Monday, February 2, 2026

The soul laid bare

Guy de Maupassant
Words dazzle and deceive because they are mimed by the face. But black words on a white page are the soul laid bare.

Guy de Maupassant

Are those words by Guy de Maupassant really true? Or is the opposite true? Are spoken words more or less likely to be truer than written words?

Since the great French writer of short stories said those words, technology has confused matters even more. Now we have the telephone, allowing us to hear words without the benefit of seeing the face saying them. We have email and texting, allowing spontaneous reactions, which may often be more truthful because the writer often acts before thinking of a more diplomatic way of saying what was said.

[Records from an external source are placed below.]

Computed values

ZrNbSe4 (I-4m2, tetragonal) by r2SCAN → (ρλ)_c 67.70 10⁻¹⁶ Ω m²
Ti2RhAl3 (P3m1, trigonal) by PBEsol (remark: doubtful) → (ρλ)_c 95.48 10⁻¹⁶ Ω m²
NiMgGe (P4/nmm), on the lattice of NiAlGe by r2SCAN → (ρλ)_c 13.71 10⁻¹⁶ Ω m²
Ag2Ni3As (R-3m, rhombohedral) by r2SCAN → (ρλ)_c 12.77 10⁻¹⁶ Ω m²
LaSiGe (P6/mmm, hexagonal) by PBEsol → (ρλ)_c 14.40 10⁻¹⁶ Ω m²
WN (P-62m, hexagonal), on the lattice of TaN by r2SCAN → (ρλ)_c 6.696 10⁻¹⁶ Ω m²
SrMgSi3 (I-4m2, tetragonal) by PBEsol → (ρλ)_c 19.38 10⁻¹⁶ Ω m²
ordered Hf2In0.5Al0.5 (P-6m2, hexagonal) by r2SCAN → (ρλ)_c 8.710 10⁻¹⁶ Ω m²
BaSr2AlO (P4/mmm, tetragonal), on the lattice of BaSr2InO by r2SCAN → (ρλ)_c 29.84 10⁻¹⁶ Ω m²
YNi2GeP (I4mm), on the lattice of YRu2GeP by r2SCAN → (ρλ)_c 9.905 10⁻¹⁶ Ω m²
Ba2NiAgAs2 (P-6m2, hexagonal) by PBEsol (remark: doubtful: two programs disagree under PBEsol) → (ρλ)_c 703.8 10⁻¹⁶ Ω m²
SrMgPdGe2 (I-4m2, tetragonal) by r2SCAN → (ρλ)_c 21.05 10⁻¹⁶ Ω m²
SrMgZn3 (I-4m2, tetragonal) by r2SCAN → (ρλ)_c 12.51 10⁻¹⁶ Ω m²
CaGa4 (I4/mmm, tetragonal) by PBEsol → (ρλ)_c 49.37 10⁻¹⁶ Ω m²
Ta2CoAl3 (R-3m, rhombohedral) by r2SCAN → (ρλ)_c 12.79 10⁻¹⁶ Ω m²
Ti2Pd3Ag (P4mm, tetragonal), on the lattice of Hf2Pd3Ag by PBEsol → (ρλ)_c 29.59 10⁻¹⁶ Ω m²
Ti3Mo2Ni (P4/mmm), on the lattice of Ti3Mo2Al by PBEsol → (ρλ)_c 12.42 10⁻¹⁶ Ω m²
Sc2RuAgC (P4/mmm) by r2SCAN → (ρλ)_c 9.939 10⁻¹⁶ Ω m²
Mg2B (R-3m) by PBEsol → (ρλ)_c 15.82 10⁻¹⁶ Ω m²
Mg3Y2Hf (P4/mmm, tetragonal) by r2SCAN → (ρλ)_c 42.40 10⁻¹⁶ Ω m²
TaHfMoRh (P4mm, tetragonal), on the lattice of TaNbMoRh by PBEsol → (ρλ)_c 34.40 10⁻¹⁶ Ω m²
SrCa2Si (P4/mmm, tetragonal) by PBEsol → (ρλ)_c 15.88 10⁻¹⁶ Ω m²
LaPt3Cu2 (P6/mmm, hexagonal), on the lattice of LaNi3Cu2 by PBEsol → (ρλ)_c 7.603 10⁻¹⁶ Ω m²
Ti3Zn2Si (P4/mmm, tetragonal), on the lattice of Ti3Zn2Ga by PBEsol → (ρλ)_c 31.59 10⁻¹⁶ Ω m²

Certainly we can be dazzled and deceived by words spoken to our face, but can't we also be dazzled and deceived by words written on paper? Writers have more time to deliberately craft their words than speakers do. Written language, in fact, is better designed for dazzling, at least in the hands of a skilled writer, than plain speech is. As with texts and emails, people tend to speak before they have thought it through, not giving themselves time to consider the best way to say something.

People often lay the soul bear in arguments or when making cruel jokes that they later regret. On the other hand, it may be easier to write a Dear John letter (or email) than to break up a relationship in person. It may also be easier for someone to say "I love you" in writing. Very soon people will be sending each other valentines to say things they cannot bring themselves to say in person.

I don't know if Guy de Maupassant got it right or not.